Wednesday 29 August 2012

Shakespeare:Staging the world @ the British Museum

I don't know if I've mentioned this before but in my opinion that Shakespeare was a clever sod. Aggravatingly so if you happen to make your living writing plays. The exhibition at the British Museum only confirms this, and, in my opinion, pulls the rug from under any argument about how he must have been a courtier, a diplomat, a spy, a rich traveller, or even the Earl of Oxford. (For further evidence of the spurious nature of these claims and the near lunacy of some of their proponents you have to read Contesting Will by James Shapiro which is scholarly, readable, and a hoot, not an easy trick to pull off.)
The exhibition takes you through the sequence of the plays and puts them in the context of the events against which he was writing - which monarch was up to what, which latest unsuccessful Irish expedition had to be given  a favourable spin - with portraits, artifacts, maps, reports from travellers, and contemporary accounts of everything from court intrigue to bear baiting and public executions. 
The hard evidence of how Shakespeare came to write the plays is there in front of you. He did what all writers do.  Kept his eyes and ears open and made it up.  The infuriating thing is that he did slightly better than the rest of us, and that's why there's this ridiculous debate about his identity. Some people are unwilling to accept that a man we know virtually nothing about produced such a soaring and timeless body of work, in language that embraces all shades of humanity and speaks to anyone who listens.  We can see how a man from a humble background  could create Doll Tearsheet, and Falstaff, they say, but surely he lacked the background to chart Prince Hal's journey to Henry V?  Well, he did.  End of.  Live with it. 
I was working on an RSC project with a group of kids in Sandwell, on the edge of Birmingham. In the piece I was writing with them a girl is play fighting with two male friends and wants to tell them to get off, let go of her.  I didn't feel familiar enough with the way Black Country kids speak so I asked the group of girls what they'd say and straight away one girl said 'Loose me.'  Will would have been proud of her.
At the end of the exhibition there is a complete works covered by Diwali stickers that was passed around the prisoners under the eyes of the guards on Robbin Island who thought it was a bible.

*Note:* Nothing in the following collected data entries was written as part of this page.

Ta 9.245 1.279 8.164
Ta 5.147 3.553 8.332
Ta 6.399 0.715 8.4
Ta 4.004 6.115 8.451
Ta 0.412 5.385 8.66
Ta 6.899 5.863 8.837
Ta 3.546 9.329 8.939
Ta -0.989 10.037 9.15
Ta 5.935 10.498 9.721
Ta 7.49 3.347 9.78
Ta 2.425 3.689 10.003
Ta -0.75 2.827 10.092
Ta -2.124 5.517 10.07
Ta -3.243 8.368 10.08
Ta 5.367 7.634 10.385
Ta -0.417 7.659 10.377
Ta 4.937 1.608 10.503
Ta 2.486 6.925 10.459
Ta 1.829 0.78 10.61
Ta 1.34 9.753 10.633
Ta 2.469 3.092 15.038
Ta 0.048 8.39 15.021
Ta 3.843 0.399 15.087
Ta -0.693 2.25 15.076
Ta 5.749 2.552 15.343
Ta 2.368 6.249 15.433
Ta -2.203 6.746 15.973
Ta 4.728 7.381 16.212
Ta 6.298 0.047 16.311
Ta 1.187 0.569 16.528
Ta 6.805 5.209 16.71
Ta 4.485 10.624 16.742
Ta 8.185 2.332 16.835
Ta 4.031 4.582 16.951
Ta 7.026 8.606 17
Ta -1.612 4.332 17.064
Ta 1.074 3.713 17.172
Ta -1.197 9.351 17.179
Ta 3.688 1.924 17.316
Ta 0.124 6.578 17.335
Ta 1.993 8.433 17.295
Ta -0.788 1.865 18.011

A (170) slab (Ta75), relaxed in r2SCAN with the first 22 atoms held:
75
Lattice="5.2899 0 0 0 21.0843 0 0 0 27.0645" pbc="T T F"
Ta 1.305 17.857 11.323
Ta 3.985 17.857 11.323
Ta 2.645 13.076 11.793
Ta 2.645 8.381 12.158
Ta 2.645 3.724 12.421
Ta 2.645 20.152 12.684
Ta 2.645 15.457 13.049
Ta 1.305 10.676 13.519
Ta 3.985 10.676 13.519
Ta 0 7.607 13.627
Ta 0 13.64 13.609
Ta 0 4.556 13.701
Ta 2.645 6.081 13.664
Ta 0 16.623 13.664
Ta 0 19.607 13.718
Ta 1.305 1.487 13.809
Ta 3.985 1.487 13.809
Ta 2.645 17.79 14.279
Ta 2.645 13.095 14.644
Ta 2.645 8.438 14.906
Ta 2.645 3.781 15.169
Ta 2.645 20.17 15.534
Ta 2.645 15.233 7.564
Ta 2.645 10.751 7.803
Ta 2.645 5.891 8.251
Ta 2.645 17.717 8.537
Ta 0 7.258 8.648
Ta 0 4.465 8.699
Ta 1.231 1.224 8.814
Ta 4.059 1.224 8.814
Ta 0 10.417 8.758
Ta 0 19.295 8.847
Ta 0 16.267 8.904
Ta 1.341 13.154 9.054
Ta 3.949 13.154 9.054
Ta 2.645 8.291 9.359
Ta 2.645 3.618 9.619
Ta 2.645 20.04 9.841
Ta 2.645 15.493 10.181
Ta 2.645 10.738 10.513
Ta 1.31 5.952 10.991
Ta 3.98 5.952 10.991
Ta 0 8.86 11.042
Ta 0 2.958 11.098
Ta 2.645 1.349 11.218
Ta 0 11.857 11.243
Ta 0 20.889 11.214
Ta 0 14.895 11.257
Ta 0 0.298 16.043
Ta 1.316 15.373 16.005
Ta 3.974 15.373 16.005
Ta 2.645 10.801 16.106
Ta 0 12.348 16.104
Ta 0 18.308 16.115
Ta 0 9.206 16.222
Ta 0 3.322 16.266
Ta 1.308 6.216 16.341
Ta 3.982 6.216 16.341
Ta 2.645 1.45 16.79
Ta 2.645 17.739 17.301
Ta 2.645 13.178 17.468
Ta 2.645 8.537 17.706
Ta 2.645 3.885 17.966
Ta 1.361 20.221 18.249
Ta 3.928 20.221 18.249
Ta 0 16.787 18.325
Ta 0 1.77 18.512
Ta 1.228 10.916 18.514
Ta 4.062 10.916 18.514
Ta 0 13.961 18.457
Ta 0 7.715 18.636
Ta 0 4.921 18.682
Ta 2.645 15.489 18.74
Ta 2.645 6.278 19.086
Ta 2.645 1.462 19.535

A (131) slab (Ta60), relaxed in r2SCAN with the first 22 atoms held:
60
Lattice="7.5085 0 0 1.836 11.3326 0 0 0 27.6197" pbc="T T F"
Ta 2.864 1.003 11.514
Ta 1.918 3.556 11.894
Ta 8.48 9.438 12.004
Ta 3.782 7.835 12.182
Ta 8.472 6.207 12.32
Ta 4.753 2.98 12.632
Ta 7.563 1.182 12.698
Ta 4.754 0.07 13.143
Ta 5.672 5.736 13.143
Ta 3.782 10.29 13.588
Ta 6.592 8.493 13.654
Ta 2.873 5.265 13.966
Ta 7.563 3.638 14.104
Ta 2.865 2.035 14.282
Ta 1.918 7.917 14.392
Ta 8.481 10.47 14.772
Ta 5.7 1.69 15.152
Ta 4.753 7.572 15.262
Ta 7.563 5.97 15.44
Ta 4.745 4.342 15.578
Ta 1.026 1.115 15.89
Ta 5.672 10.65 15.956
Ta 2.53 9.04 7.723
Ta 0.178 0.247 7.931
Ta 7.72 7.126 7.918
Ta 3.025 6.026 7.989
Ta 6.17 2.651 8.387
Ta 5.642 5.329 8.588
Ta 3.128 0.032 8.812
Ta 4.704 8.128 9.046
Ta 7.586 9.577 9.097
Ta 1.041 4.912 9.458
Ta 3.725 3.037 9.57
Ta 0.945 1.923 9.772
Ta 1.963 7.609 10.022
Ta 5.693 0.794 10.387
Ta 2.847 10.394 10.378
Ta 6.605 7.071 10.664
Ta 3.855 5.499 10.822
Ta 6.579 3.896 10.961
Ta 5.643 9.771 11.114
Ta 1.93 3.862 16.371
Ta 2.882 9.561 16.414
Ta 7.532 8.41 16.82
Ta 2.799 6.62 16.868
Ta 6.676 3.388 17.197
Ta 3.801 1.758 17.36
Ta 6.603 0.16 17.534
Ta 5.675 6.123 17.687
Ta 4.756 8.632 18.102
Ta 3.778 4.181 18.548
Ta 0.946 5.602 18.521
Ta 3.796 11.208 18.479
Ta 1.13 2.524 18.801
Ta 1.811 8.802 18.94
Ta 6.584 10.372 18.97
Ta 5.763 1.932 19.448
Ta 3.486 6.588 19.64
Ta 6.919 7.63 19.655
Ta 6.349 4.456 19.833

A (010) slab (Ta30), relaxed in r2SCAN with the first 15 atoms held:
30
Lattice="5.2899 0 0 0 5.3286 0 0 0 33.042" pbc="T T F"
Ta 2.645 2.664 12.609
Ta 1.305 0 12.742
Ta 3.985 0 12.742
Ta 0 2.664 14.269
Ta 2.645 1.332 15.013
Ta 2.645 3.996 15.013
Ta 0 0 15.757
Ta 1.305 2.664 17.285
Ta 3.985 2.664 17.285
Ta 2.645 0 17.418
Ta 0 0 18.587
Ta 2.645 1.346 19.93
Ta 0 2.664 19.93
Ta 2.645 3.983 19.93
Ta 0 0 21.274
Ta 2.645 2.664 7.402
Ta 1.367 0 7.715
Ta 3.923 0 7.715
Ta 0 2.664 8.678
Ta 2.645 1.335 10.05
Ta 2.645 3.993 10.05
Ta 0 0 10.184
Ta 0 2.664 11.434
Ta 2.645 0 22.517
Ta 1.317 2.664 22.565
Ta 3.973 2.664 22.565
Ta 0 0 23.994
Ta 2.645 1.385 24.921
Ta 2.645 3.944 24.921
Ta 0 2.664 25.239

A (120) slab (Ta75), relaxed in r2SCAN with the first 28 atoms held:
75
Lattice="5.2899 0 0 0 22.3707 0 0 0 26.2581" pbc="T T F"
Ta 2.645 15.933 10.938
Ta 2.645 1.91 10.976
Ta 2.645 7.497 10.964
Ta 2.645 13.083 10.952
Ta 2.645 18.682 10.964
Ta 2.645 21.431 10.99
Ta 1.305 10.128 11.053
Ta 3.985 10.128 11.053
Ta 0 14.905 11.495
Ta 0 19.971 11.78
Ta 0 2.539 12.135
Ta 0 7.477 12.49
Ta 0 12.542 12.775
Ta 1.305 17.319 13.217
Ta 3.985 17.319 13.217
Ta 2.645 3.167 13.295
Ta 2.645 6.017 13.281
Ta 2.645 8.766 13.306
Ta 2.645 11.515 13.332
Ta 2.645 14.365 13.318
Ta 2.645 19.951 13.306
Ta 1.305 0.212 13.396
Ta 3.985 0.212 13.396
Ta 0 4.989 13.838
Ta 0 10.055 14.123
Ta 0 14.993 14.478
Ta 0 19.931 14.832
Ta 0 2.626 15.118
Ta 0 0.095 7.706
Ta 0 5.007 8.236
Ta 0 10.194 8.392
Ta 2.645 3.54 8.504
Ta 2.645 6.173 8.53
Ta 2.645 17.405 8.521
Ta 2.645 0.486 8.603
Ta 2.645 8.956 8.588
Ta 2.645 11.611 8.68
Ta 1.303 14.858 8.793
Ta 3.987 14.858 8.793
Ta 1.28 20.12 8.931
Ta 4.01 20.12 8.931
Ta 0 2.555 9.278
Ta 0 7.566 9.587
Ta 0 12.463 9.792
Ta 0 17.383 10.07
Ta 0 0.118 10.443
Ta 1.316 4.851 10.887
Ta 3.974 4.851 10.887
Ta 1.313 7.402 15.577
Ta 3.977 7.402 15.577
Ta 2.645 18.418 15.569
Ta 2.645 21.237 15.625
Ta 2.645 1.56 15.653
Ta 2.645 4.472 15.679
Ta 2.645 10.031 15.691
Ta 1.31 12.633 15.709
Ta 3.98 12.633 15.709
Ta 2.645 15.484 15.789
Ta 0 17.418 16.349
Ta 0 0.114 16.541
Ta 0 5.065 16.825
Ta 0 9.969 17.048
Ta 0 14.886 17.256
Ta 1.312 19.84 17.649
Ta 3.978 19.84 17.649
Ta 1.307 2.663 17.808
Ta 3.983 2.663 17.808
Ta 2.645 17.07 17.889
Ta 2.645 5.916 17.951
Ta 2.645 0.115 18.082
Ta 2.645 8.563 18.057
Ta 2.645 11.332 18.09
Ta 2.645 13.924 18.135
Ta 0 7.324 18.236
Ta 0 12.525 18.392

A (192) slab (Ta105), relaxed in r2SCAN with the first 38 atoms held:
105
Lattice="11.8979 0 0 2.3173 14.5044 0 0 0 25.9315" pbc="T T F"
Ta 9.442 8.667 11.032
Ta 11.823 10.879 11.245
Ta 0.546 0.339 11.301
Ta 6.51 0.361 11.323
Ta 3.528 0.26 11.41
Ta 2.317 5.007 11.505
Ta 9.46 4.067 11.65
Ta 4.704 3.127 11.796
Ta 3.493 7.874 11.891
Ta 6.475 7.795 11.999
Ta 12.409 7.772 11.978
Ta 9.413 11.759 12.056
Ta 11.794 13.971 12.269
Ta 7.073 4.938 12.454
Ta 2.283 12.19 12.454
Ta 4.669 10.408 12.638
Ta 1.737 2.103 12.929
Ta 7.671 2.08 12.908
Ta 7.051 12.621 12.851
Ta 10.653 2.001 13.016
Ta 9.442 6.748 13.111
Ta 4.687 5.808 13.257
Ta 11.829 4.868 13.402
Ta 10.618 9.615 13.497
Ta 1.703 9.537 13.606
Ta 7.636 9.514 13.585
Ta 4.64 13.5 13.662
Ta 4.704 1.208 13.875
Ta 2.3 6.679 14.06
Ta 9.408 13.931 14.06
Ta 11.794 12.149 14.244
Ta 2.898 3.821 14.514
Ta 8.862 3.844 14.535
Ta 14.175 14.362 14.457
Ta 5.88 3.743 14.623
Ta 4.669 8.49 14.717
Ta 11.811 7.55 14.863
Ta 7.056 6.609 15.009
Ta 2.345 9.086 7.74
Ta 4.595 6.946 7.795
Ta 12.173 14.433 7.922
Ta 6.749 5.394 8.083
Ta 3.342 11.512 8.128
Ta 9.63 7.417 8.334
Ta 12.322 11.105 8.295
Ta 6.086 11.226 8.332
Ta 7.343 0.96 8.534
Ta 11.928 1.543 8.639
Ta 1.041 4.594 8.695
Ta 3.997 4.286 8.831
Ta 4.696 14.083 8.826
Ta 9.78 3.882 8.886
Ta 7.137 8.261 8.964
Ta 4.761 1.423 9.12
Ta 9.41 10.493 9.091
Ta 11.856 8.659 9.301
Ta 2.383 7.012 9.457
Ta 4.698 9.179 9.62
Ta 7.519 13.095 9.741
Ta 10.58 13.072 9.665
Ta 13.56 13.051 9.782
Ta 2.398 2.365 9.968
Ta 6.986 3.316 9.985
Ta 8.249 6.069 10.226
Ta 9.471 1.391 10.287
Ta 11.199 6.014 10.339
Ta 5.219 6.021 10.384
Ta 2.293 10.03 10.475
Ta 4.614 12.194 10.654
Ta 11.871 3.222 10.822
Ta 7.06 10.447 10.832
Ta 5.809 11.299 15.131
Ta 2.865 11.283 15.207
Ta 8.841 11.318 15.21
Ta 9.462 0.721 15.279
Ta 11.802 2.935 15.449
Ta 2.289 1.116 15.628
Ta 9.407 8.41 15.711
Ta 7.058 13.885 15.814
Ta 7.029 1.533 16.061
Ta 4.196 5.633 16.088
Ta 10.135 5.561 16.156
Ta 11.82 10.246 16.196
Ta 1.153 5.558 16.386
Ta 2.347 8.355 16.513
Ta 7.023 9.284 16.538
Ta 4.586 2.418 16.715
Ta 4.12 13.008 16.82
Ta 12.937 13.006 16.841
Ta 9.963 13.147 16.802
Ta 6.85 4.648 17.063
Ta 9.347 2.956 17.177
Ta 11.799 1.035 17.366
Ta 4.57 10.153 17.364
Ta 2.102 3.186 17.454
Ta 5.494 7.284 17.523
Ta 11.5 7.754 17.569
Ta 8.252 6.997 17.722
Ta 7.078 12.06 17.713
Ta 9.437 10.247 17.8
Ta 2.077 10.763 17.9
Ta 9.104 0.463 18.135
Ta 11.567 3.998 18.116
Ta 3.293 0.319 18.165
Ta 5.924 0.239 18.304

A (281) slab (Ta90), relaxed in r2SCAN with the first 36 atoms held:
90
Lattice="11.8459 0 0 1.129 13.6862 0 0 0 24.8761" pbc="T T F"
Ta 0.634 5.636 10.578
Ta 6.557 5.636 10.578
Ta 4.166 12.47 10.587
Ta 7.121 12.479 10.578
Ta 10.077 12.487 10.569
Ta 1.231 8.514 10.87
Ta 9.551 1.94 11.13
Ta 3.595 6.171 11.096
Ta 5.958 8.191 11.395
Ta 8.32 9.858 11.353
Ta 2.432 1.425 11.471
Ta 1.198 13.444 11.513
Ta 10.684 7.676 11.736
Ta 4.794 3.446 11.77
Ta 7.158 1.102 11.996
Ta 1.832 3.981 12.288
Ta 7.755 3.981 12.288
Ta 2.397 10.824 12.288
Ta 5.352 10.832 12.279
Ta 11.287 10.815 12.297
Ta 8.353 6.86 12.58
Ta 4.827 0.285 12.84
Ta 10.717 4.516 12.806
Ta 1.233 6.536 13.105
Ta 3.595 8.203 13.063
Ta 8.32 11.789 13.222
Ta 10.682 13.457 13.18
Ta 5.96 6.021 13.446
Ta 11.915 1.791 13.48
Ta 3.563 13.133 13.706
Ta 3.031 2.326 13.998
Ta 8.954 2.326 13.998
Ta 6.563 9.161 14.006
Ta 9.518 9.169 13.998
Ta 12.474 9.177 13.989
Ta 3.628 5.205 14.289
Ta 10.861 12.005 7.886
Ta 7.651 5.425 8.112
Ta 1.338 9.216 8.125
Ta 3.579 11.398 8.062
Ta 11.729 4.41 8.234
Ta 5.79 12.859 8.166
Ta 9.447 2.823 8.285
Ta 8.458 11.065 8.522
Ta 2.318 6.617 8.627
Ta 4.846 4.625 8.706
Ta 11.194 7.19 8.733
Ta 5.294 7.341 8.731
Ta 7.758 0.411 8.826
Ta 2.017 0.592 8.83
Ta 10.831 0.518 8.954
Ta 6.028 10.229 9.34
Ta 8.258 7.814 9.528
Ta 2.606 3.651 9.591
Ta 10.68 9.705 9.556
Ta 7.156 3.06 9.675
Ta 1.206 11.438 9.676
Ta 4.715 1.327 9.795
Ta 3.61 9.296 10.043
Ta 9.557 5.05 10.143
Ta 11.949 2.736 10.33
Ta 5.929 2.952 14.415
Ta 1.2 12.327 14.491
Ta 10.749 6.599 14.773
Ta 3.546 10.226 14.82
Ta 5.96 11.881 14.835
Ta 8.304 4.923 14.854
Ta 1.169 4.363 15.134
Ta 7.187 0.057 15.164
Ta 10.714 11.434 15.395
Ta 1.77 7.388 15.69
Ta 4.704 7.578 15.665
Ta 10.096 0.637 15.838
Ta 4.405 0.756 15.771
Ta 7.857 7.608 15.78
Ta 10.581 3.569 15.866
Ta 1.213 1.162 15.982
Ta 8.2 10.582 16.073
Ta 5.917 5.208 16.306
Ta 7.704 2.633 16.449
Ta 3.727 3.29 16.508
Ta 10.724 8.682 16.538
Ta 1.428 10.247 16.612
Ta 3.619 12.344 16.566
Ta 5.598 9.996 16.817
Ta 3.244 5.729 17.15
Ta 11.931 5.848 17.246
Ta 9.346 5.875 17.18
Ta 12.754 12.741 17.3
Ta 6.605 12.505 17.364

Each prisoner underlined the lines that meant the most to them and  signed their names.  It's open on the page where Nelson Mandela has underlined Caesar's speech to Calpernia as he is about to leave for the senate where he will be assassinated -

Cowards die many times before their deaths;
The valiant never taste of death but once.
Of all the wonders that I yet have heard,
It seems most strange that men should fear,
Seeing that death, a necessary end,
Will come when it will come.

A voice echoing from over four hundred years ago bringing strength, honesty and light into  the darkness of a South African prison.  Good one, Will.